Virtually all the surfaces on Jariya are curved. Custom-made sliding window doors, top, open from the aft deck into the spacious air-conditioned cockpit. The master stateroom, middle, features radiused crotch mahogany paneling throughout. The high-gloss paneling of the salon, bottom reflects the owner’s preference for a stylish Italian look. (Click image to enlarge)

Jariya is a high-speed waterjet-powered sport cruiser intended for single-handed use. She has three staterooms, spacious upper and lower salons, a disappearing galley, a covered aft deck—and a lazarette housing an 11-foot jet-drive inflatable tender with an articulated crane/passerelle. While this may sound mainstream enough, as the legendary architect Mies van der Rohe once said, “God is in the details.”

On a recent Saturday in Fort Lauderdale, Radley sat on a curved sofa on Jariya’s main deck and—with a mischievous smile on his face—pushed a button.
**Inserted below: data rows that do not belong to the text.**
DFT results

compound  space group  system  functional  remark  lowest optical-branch frequency at the BZ center (negative for an imaginary mode) [cm⁻¹]
Ni5Cu2  Immm  -  EAM (force field)  -  81.69
K₂InAsI₆  R3  -  PET-OMAD-S (machine-learned potential)  -  20.64
Ta7Pd6  R-3m  -  EAM (force field)  -  28.24
BST50  Pmm2  -  PBEsol  -  22.94
Hf₃Sc₃Ru₄Ir₂  P4/mmm  -  PBEsol  -  82.85
Ni₂FeTaO₆  R3  -  PET-OMat-S (machine-learned potential)  -  146.1
V₃C  Pnma  -  PET-OMAD-S (machine-learned potential)  doubtful: it relaxed to a cell whose proportions differ from the given one's by over 8%  155.1
LaBiGeN2O2  P3m1  -  MACE-MPA-0 (machine-learned potential)  -  54.85
Y₄AgZn  P4/mmm  -  MACE-MPA-0 (machine-learned potential)  -  55.94
Hf₃NbMn₄  Pmmm  -  MACE-MPA-0 (machine-learned potential)  -  74.44
Y₄Au₃Sb  I4/mmm  -  PET-MAD-S 1.6 (machine-learned potential)  -  28.19
Ni₂AuAgPb₄  P2/m  -  HSE06  -  36.44
Hg₄CdSe₄Te  Imm2  -  Stillinger-Weber (force field)  -  35.08
BeCd3Te3S  R3m  -  PBEsol  -  38.08
PdNiCuSn  Pmmm  +2.4% shear strain between [001] and [010]  MACE-MPA-0 (machine-learned potential)  -  99.52
Sr₄ZnCdPb₄O₂S₁₂  P4̄  -  PBEsol  -  37.99
Eu₂CuAu₃Si₄  C222  -  PET-OMat-S (machine-learned potential)  -  55.39
VAu₅Ag₂  I4/mmm  -  PBEsol  -  65.26
As₂S₂Se  Immm  -  PET-OMat-S (machine-learned potential)  -  -148.1
lead(II) telluride  P6₃mc  fixed HgTe cell  MACE-MPA-0 (machine-learned potential)  -  -37.83
Mg₃SnSeTe₃  R3m  -  MACE-MPA-0 (machine-learned potential)  -  43.28
ScTe2  Immm  -  SevenNet-l3i5 (machine-learned potential)  -  47.73
Sc₅Hf₃As₈  R3̄m  -  SevenNet-l3i5 (machine-learned potential)  -  -39.57
Pd₂NiSi₂  P3m1  -  PET-OMat-S (machine-learned potential)  -  54.15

## tetragonal ZnGaAlO4 in I-4, tetragonal
HSE06@PBE results
calculated energy gap: 4.50 eV

## triclinic C10H10AuN2S8 in P-1, triclinic
TASK results
calculated energy gap: 0.31 eV

## orthorhombic Fr9Bi2Sb in Immm, orthorhombic, -2.25% (010) biaxial strain
mBEEF results
calculated energy gap: 0.26 eV

## monoclinic CoNi2Cu5 in C2/m, monoclinic
MGGAC results
calculated energy gap: 0.00 eV

## tetragonal LiHg2GaTe4 in I-42m, tetragonal
DFT (r2SCAN) results
calculated energy gap: 0.82 eV

## C6H18N8O6S2 in P-1, -1.2% biaxial strain in the (001) plane
HSE06+D3 results
calculated energy gap: 4.31 eV

## La2Ni2Au in Cmmm
DFT (PBEsol) results
calculated energy gap: 0.00 eV

## rhombohedral Sb2S2Se in R3m, rhombohedral
r2SCAN+D3(BJ) results
calculated energy gap: 0.48 eV
experimental value: Sb2S2Se (alloy, Pnma): band gap = 1.42 eV (film, optical transmission)

## monoclinic Ba2FeCu3Ga10 in Cm, monoclinic, at p = 7.5 GPa
r2SCAN+rVV10+SOC results
calculated energy gap: 0.00 eV

## tetragonal molybdenum monoboride, uniaxial [001] strain of -4.5%
mBEEF results
calculated energy gap: 0.00 eV
experimental value: unstrained MoB (α, I41/amd): band gap = 0 eV (metallic, no gap)

## alpha-tetrathiafulvalene (C6H4S4), +1.5% (001) biaxial strain
HSE06+D3(BJ) results
calculated energy gap: 2.28 eV

## Ga4AlBN6 in P3m1
r2SCAN0 results
calculated energy gap: 4.76 eV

Calculated properties

compound, symmetry, system, method, remark, result
Al₃P₅N₈, "Pmm2, orthorhombic", -, rev-vdW-DF2, -, DOS near EF (about ±0.4 eV) 0.262 states/eV per atom
SnHf₅N₆, "C2/m, monoclinic", "(010) biaxial strain, ε∥ = +2.4%, ε⊥ = 0", GGA-PBEsol, -, "DOS near EF (about ±0.4 eV) 0.289 states/eV per atom; E_strain 21.80 meV atom⁻¹; average in-plane normal stress (+ tensile, − compressive) 11.53 GPa"
delta-Ni₂Si, -, -, GGA-PBE, -, DOS near EF (about ±0.4 eV) 0.419 states/eV per atom
HfZr2Ti3N6, Cm, -3% biaxial strain in the (001) plane, SCAN, -, DOS near EF (about ±0.4 eV) 0.335 states/eV per atom
AuLaCaSi₃, "Amm2, orthorhombic", "(001) biaxial strain, ε∥ = -2.25%, ε⊥ = 0", DFT-LDA, doubtful, DOS near EF (about ±0.4 eV) 0.440 states/eV per atom; E_strain 13.25 meV atom⁻¹
MoW₂TaS₈, "Pmm2, orthorhombic", uniaxial strain ε = -3% along [100], r²SCAN+rVV10, -, DOS near EF (about ±0.4 eV) 0.253 states/eV per atom; E_strain 12.60 meV atom⁻¹; uniaxial stress σ (positive in tension) -7.424 GPa
InAg, "Imma, orthorhombic", -, r2SCAN meta-GGA, -, DOS near EF (about ±0.4 eV) 0.303 states/eV per atom
VReS4, P-3m1, +1.5% biaxial strain in the (0001) plane, GGA-PBE, -, DOS near EF (about ±0.4 eV) 0.690 states/eV per atom; spin polarization near EF -7.55 %; highest spin magnetic moment among all atomic sites 0.527 Bohr magnetons
ordered MoSe₀.₇₅Te₁.₂₅, "Pm, monoclinic", -, DFT-LDA, "doubtful: the average over energy may be far from the value at the Fermi level itself, and can even change the other way", DOS near EF (about ±0.4 eV) 0.344 states/eV per atom
MoWV₂S₈, "P-6m2, hexagonal", -, PBE+D3(BJ), -, DOS near EF (about ±0.4 eV) 0.294 states/eV per atom; spin polarization near EF -19.49 %; highest spin magnetic moment among all atomic sites 0.699 Bohr magnetons
NbTiHf₂N₄, "Pmn2₁, orthorhombic", (001) in-plane biaxial strain of -2%, rSCAN, -, "DOS near EF (about ±0.4 eV) 0.325 states/eV per atom; E_strain 18.70 meV atom⁻¹; average in-plane normal stress (+ tensile, − compressive) -13.97 GPa"
Be12V, I4/mmm, -, DFT-LDA, -, DOS near EF (about ±0.4 eV) 0.240 states/eV per atom; highest spin magnetic moment among all atomic sites 0.000 Bohr magnetons
Nb₃HfSe₈, "P-4m2, tetragonal", pressure: 1 GPa, GGA-PBE, doubtful, DOS near EF (about ±0.4 eV) 0.832 states/eV per atom
V₂Ta₅C₆Si, "R3m, rhombohedral", (0001) in-plane biaxial strain of +3%, r2SCAN meta-GGA, -, "DOS near EF (about ±0.4 eV) 0.469 states/eV per atom; average in-plane normal stress (+ tensile, − compressive) 14.24 GPa"
Ru₂Cu₃NaS₆, "C2/m, monoclinic", under +1.12% shear between [100] and [010], GGA-PBEsol, -, DOS near EF (about ±0.4 eV) 0.520 states/eV per atom
TaNb5C5, Cm, -, SCAN, -, DOS near EF (about ±0.4 eV) 0.333 states/eV per atom
Ni₃IrSi₄, "Cc, monoclinic", uniaxial strain ε = -0.8% along [001], GGA-PBEsol, -, DOS near EF (about ±0.4 eV) 0.264 states/eV per atom; E_strain 0.625 meV atom⁻¹; uniaxial stress σ (positive in tension) -2.059 GPa
VTi₂WS₈, "Cmm2, orthorhombic", "(001) biaxial strain, ε∥ = +3.6%, ε⊥ = 0", TPSS, -, DOS near EF (about ±0.4 eV) 0.637 states/eV per atom
Ta3NbS7Se, P3m1, -, r²SCAN+SOC, doubtful, DOS near EF (about ±0.4 eV) 0.613 states/eV per atom
Nb₅TiN₆, "Cmmm, orthorhombic", -, GGA-PBE, -, DOS near EF (about ±0.4 eV) 0.480 states/eV per atom
AgCu3O8, Amm2, -, PBE+D3, -, DOS near EF (about ±0.4 eV) 0.493 states/eV per atom
VTiO₄, "Pnc2, orthorhombic", uniaxial strain ε = -3% along [001], DFT-LDA, -, DOS near EF (about ±0.4 eV) 0.427 states/eV per atom; spin polarization near EF 87.61 %; highest spin magnetic moment among all atomic sites 0.910 Bohr magnetons
AlTa₄Te₄Se₄, "F-43m, cubic", -, GGA-PBEsol, doubtful, DOS near EF (about ±0.4 eV) 0.410 states/eV per atom
Cu₃Hf, "P6₃/mmc, hexagonal", -, vdW-DF-cx, -, DOS near EF (about ±0.4 eV) 0.800 states/eV per atom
| formula | space group | measured | functional | calculated electronic band gap [eV] |
|---|---|---|---|---|
| W2MoO7 | P21 | - | r2SCAN+U+rVV10 | 0.00 |
| LiAgFe₂S₄ | Pc, monoclinic | - | DFT-HSE06 | 2.09 |
| TiSi₂N₄ | Fd3̄m, cubic | - | DFT-r2SCAN | 3.22 |
| S6O18 | R-3 | - | GW (G₀W₀@r2SCAN) | 9.70 |
| YNbO3 | Pca21 | - | DFT-r2SCAN | 1.66 |
| HgCoS₂ | R3m, rhombohedral | - | DFT-HSE06 | 1.86 |
| La3CuO5 | P63/mmc | - | DFT-r2SCAN | 1.85 |
| Mn₂SnGe | Imm2, orthorhombic | - | DFT-r2SCAN | 0.00 |
| CuZr₂N₃ | Immm, orthorhombic | - | DFT-HSE06 | 1.54 |
| BiRhRuO6 | P312 | - | r2SCAN+rVV10 | 0.00 |
| tetragonal zircon BiVO₄ | I4₁/amd, tetragonal | - | G0W0 with spin-orbit coupling | 3.95 |
| BaS2 | I4/mcm | BaS2 (C2/c): band gap = 2.72 eV (nanostructure, diffuse reflectance) | DD-r2SCANH with spin-orbit coupling | 2.86 |
| Ta3Al3Bi4 | P3m1 | - | r2SCAN+rVV10 | 0.00 |
| NiPtGeO₅ | P1̄, triclinic | - | r2SCAN+U | 1.07 |
| Re₃Si | R3̄c, rhombohedral | - | DFT-PBEsol | 0.00 |
| HfWOs2 | Fm-3m | - | DFT-r2SCAN | 0.00 |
Q: What does DFT-r2SCAN give for Ba2FeGe2O7 in P-42_1m?
A: The theoretical density is 4.92 g/cm3, the formation energy with respect to competing phases is 16 meV/atom and the E_coh per atom is 5.34 eV per atom.

Q: What does the study of adsorption in HSE06 (starting from r²SCAN's structures) give for the Ga4SnO8(20-1) surface in C2/m?
A: The ΔE_ads(OH) at the HSE06 level is 1.78 eV.

Q: What does G0W0@r²SCAN, before the exciton give for delta-LiAlO2?
A: The theoretical fundamental gap from G0W0 without electron–hole interaction is 9.74 eV.

Q: What does DFT-HSE06 give for Ga2AlN3 in Imm2?
A: The theoretical Eg^dir is 3.81 eV.
In experiments on Ga2AlN3 (alloy, P63mc), the band gap is 4.09 eV (film, photoluminescence peak).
First-principles data

crystal & symmetry & method & remark & Pugh's ratio B/G & longitudinal acoustic velocity [km s⁻¹] & transverse acoustic velocity [km s⁻¹] & average elastic wave velocity v$_m$ [km s⁻¹] & Debye temperature (Θ$_D$) [K] & lower limit of lattice thermal conductivity [W/(m·K)] \\
\hline
Zr$_7$Te & Fm$\bar{3}$m, cubic & DFT-r2SCAN & metallic, and in good metals electrons carry most of the heat & 2.69 & 4.52 & 2.25 & 2.53 & 266 & 0.63 \\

- ZnCdTe2 in P-4m2, tetragonal: PBE0 (remark: doubtful: it includes the strain energy of another functional's geometry) energy of mixing from CdTe and ZnTe in the F-43m structure 9.985 meV/atom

Computed values

[HSE06+D3] orthorhombic AlCdCsSb2 (Pnma): formation energy per atom = -0.35 eV per atom
[r2SCAN+rVV10] rhombohedral In2AsTe (R-3m): formation energy per atom = -0.32 eV per atom
[r2SCAN+rVV10] rhombohedral ZnNa2K2As2 (R-3m): formation energy per atom = -0.51 eV per atom
[optB86b-vdW] AgOCN (P21/m): formation energy per atom = -0.27 eV per atom [measured: formation enthalpy -22.8 kcal/mol (cyanate, 298 K)]
[r2SCAN+U] monoclinic CrSrF5 (C2/c): formation energy per atom = -3.55 eV per atom
[DFT (r2SCAN)] monoclinic W6O15N (Cm): formation energy per atom = -2.15 eV per atom
[r2SCAN+rVV10] rhombohedral tin monoarsenide (SnAs) (R3m): formation energy per atom = -0.06 eV per atom
[r2SCANh] monoclinic Ga4GeTe2Se2 (C2): formation energy per atom = -0.50 eV per atom
[r2SCAN+rVV10] orthorhombic Mo2C8O2NCl2F2 (Amm2): formation energy per atom = -0.86 eV per atom
[DFT (r2SCAN)] Mg2InN (P63/mmc): formation energy per atom = -0.51 eV per atom
[DFT (r2SCAN)] hexagonal Ta2Ti2SrBa2KO12 (P6_3/mmc): formation energy per atom = -3.24 eV per atom
[DFT (r2SCAN)] tetragonal Ga3FeAs4 (P-4m2): formation energy per atom = -0.28 eV per atom
[r2SCAN+rVV10] rhombohedral hafnium molybdate (HfMo2O8) (R-3): formation energy per atom = -2.51 eV per atom
[DFT (r2SCAN)] rhombohedral In9Er7O24 (R-3): formation energy per atom = -2.75 eV per atom
[r2SCAN+rVV10] monoclinic LuLi3At6 (C2/m): formation energy per atom = -1.19 eV per atom
[DFT (r2SCAN)] tetragonal RhAcC2 (P4_1): formation energy per atom = -0.39 eV per atom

Computed values

LaGaTe2 [R-3m] | r²SCAN+rVV10 | magnetic moment 0.0 μB per atom
Y2Ni3Zn [R-3m] | DFT-r2SCAN | magnetic moment 0.0 μB per atom
monazite-type CaSeO4 [P21/c] | DFT-r2SCAN | magnetic moment 0.0 μB per atom
monoclinic Mo9O26 [P2/c] | r²SCANh | magnetic moment 0.0 μB per atom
According to r2SCAN, InAlSb2 (space group R3m) has a hole mass (harmonic mean over directions) of 0.103 m_e. At the MACE-MPA-0 (machine-learned potential) level, Co3Ni4Sn4 (space group P3m1) shows an elastic constant C44 of 28.55 GPa, a Poisson's ratio (Hill average) of 0.386, a longitudinal speed of sound in a polycrystal of 4.560 km/s, a transverse speed of sound in a polycrystal of 1.964 km/s and an elastic Debye temperature of 270.3 K. According to LDA, a sheet of GaS (+3% biaxial strain in its plane) has an electron affinity of 4.8 eV. At the LDA level, Al$_2$SeS (space group P$\bar{3}$m1) (same cell size and shape as Ga$_2$SeS) shows an elastic constant C33 of 52.01 GPa, an elastic constant C44 of 12.44 GPa and a Poisson's ratio (Hill average) of 0.256. At the PBE+U level, Li$_3$CoB$_3$O$_7$ (space group P$\bar{1}$) shows a formation energy of -2.5 eV per atom. According to HSEsol, Cd5S3Se2 (space group R3m) (+3% biaxial strain in the (0001) plane) has a theoretical band gap of 1.6 eV. At the PBEsol level, Al$_4$HfZrC$_5$ (space group R3m) (-0.75% equibiaxial strain in (0001)) shows a volume of 12 Å³ per atom. According to PBE, Ti$_2$CSi (space group R$\bar{3}$m) (remark: doubtful: it includes the strain energy of another functional's geometry) has a formation energy of -0.7 eV per atom. In the lab, RbHSO4 (P21/c) shows a formation enthalpy of -1145 kJ/mol (298 K). At the MACE-MPA-0 (machine-learned potential) level, RbHSO4 (space group P21/c) shows a formation energy of -1.7 eV per atom. At the PBEsol level, a sheet of ZrPtSSe3 (remark: doubtful) shows an electron affinity of 4.9 eV. At the PBE level, Ni$_2$InSn (space group Fm$\bar{3}$m) (+2% equibiaxial strain in (001)) shows a density of states within about 0.2 eV of the Fermi level of 0.348 states/eV per atom, a mean Fermi velocity of 7.455 10⁵ m/s, an energy relative to the unstrained cell of 3.929 meV/atom and a mean in-plane stress, positive in tension of 2.208 GPa. Experimentally, unstrained TiCu (P4/mmm) has a volume of 14.08 Å³/atom (diffraction). According to PET-OMat-S (machine-learned potential), delta-TiCu (ε_[100] = +1.2%, uniaxial) has a volume of 14 Å³ per atom.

DFT results

At the rev-vdW-DF2 level, a sheet of 1T-TiTe2 (space group P-3m1) (1 layer) shows an energy of formation of -0.6 eV per atom. At the optPBE-vdW level, PtAuGa2 (space group #26) shows an energy of formation of -0.4 eV per atom. At the TM level, TiSnSe4 (space group #12) (remark: doubtful: it includes the strain energy of another functional's geometry) shows an energy of formation of -0.7 eV per atom. At the HSE06 level, Ti3Ru2 (space group #123) (remark: doubtful: it includes the strain energy of another functional's geometry) shows an energy of formation of -0.8 eV per atom. According to PET-OMat-S (machine-learned potential), Zn2Ge2SbP3 (space group #5) has an energy of formation of -0.1 eV per atom. According to r2SCAN+rVV10, MoSnSe4 (space group #59) has an energy of formation of -0.3 eV per atom. At the HSE06 level, Fe2CoNiGe8 (space group Immm) (remark: doubtful) shows an energy of formation of 0.2 eV per atom. At the r2SCAN+SOC level, IrRh2Pt (space group R-3m) (remark: doubtful: it includes the strain energy of another functional's geometry) shows an energy of formation of 0.0 eV per atom. At the r²SCAN level, Ba8Rh2AsP (space group P-1) (remark: doubtful: it includes the strain energy of another functional's geometry) shows an energy of formation of -0.6 eV per atom. According to rMS-RPBEl, ScMoO2 (space group #166) (remark: doubtful: it includes the strain energy of another functional's geometry) has an energy of formation of -1.9 eV per atom. At the MS0 level, a free-standing 2D crystal of VSnS2Se2 (space group #10) (1L nanosheet) (remark: doubtful: it includes the strain energy of another functional's geometry) shows an energy of formation of -0.5 eV per atom. According to PBEsol, Sr2ZrTiO6 (space group #87) has an energy of formation of -3.3 eV per atom.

A large ceiling panel dropped, then slid into a compartment between the overhead and cabin top, exposing the seating area to the Florida sunshine. McMullen & Wing—the New Zealand builder that spent more than two years constructing the vessel—had been unable to find anything in the yachting supply industry that would allow the panel to hide within the overhead when opened. With Kiwi ingenuity, yard engineers scavenged an auto junkyard for a car-top mechanism to duplicate.

Radley’s team included Michael Peters Yacht Design, whose Sarasota, Florida, company is best known for high-speed hull designs, and interior designer J. C.
 
Espinosa, whose assignment was to create an interior that resembled a “fine Italian suit: elegant and stylish.”

Radley’s original list had called for a 76-foot cruiser that would top out at 50 knots, but as the design developed, length increased, and speed decreased. The first brief had also indicated a composite-built yacht, but Radley settled on a composite superstructure over a less-expensive aluminum hull.

Peters designed the hull with a relatively steep 20-degree deadrise over a modified-V bottom, which gives the yacht directional stability at high speeds and in rough conditions. These were needed, since Radley chose the largest available power system—twin 2,000-hp V-16 MTUs driving two KaMeWa A56 waterjets—to push the boat to 45 knots. Particular attention was given to minimizing weight.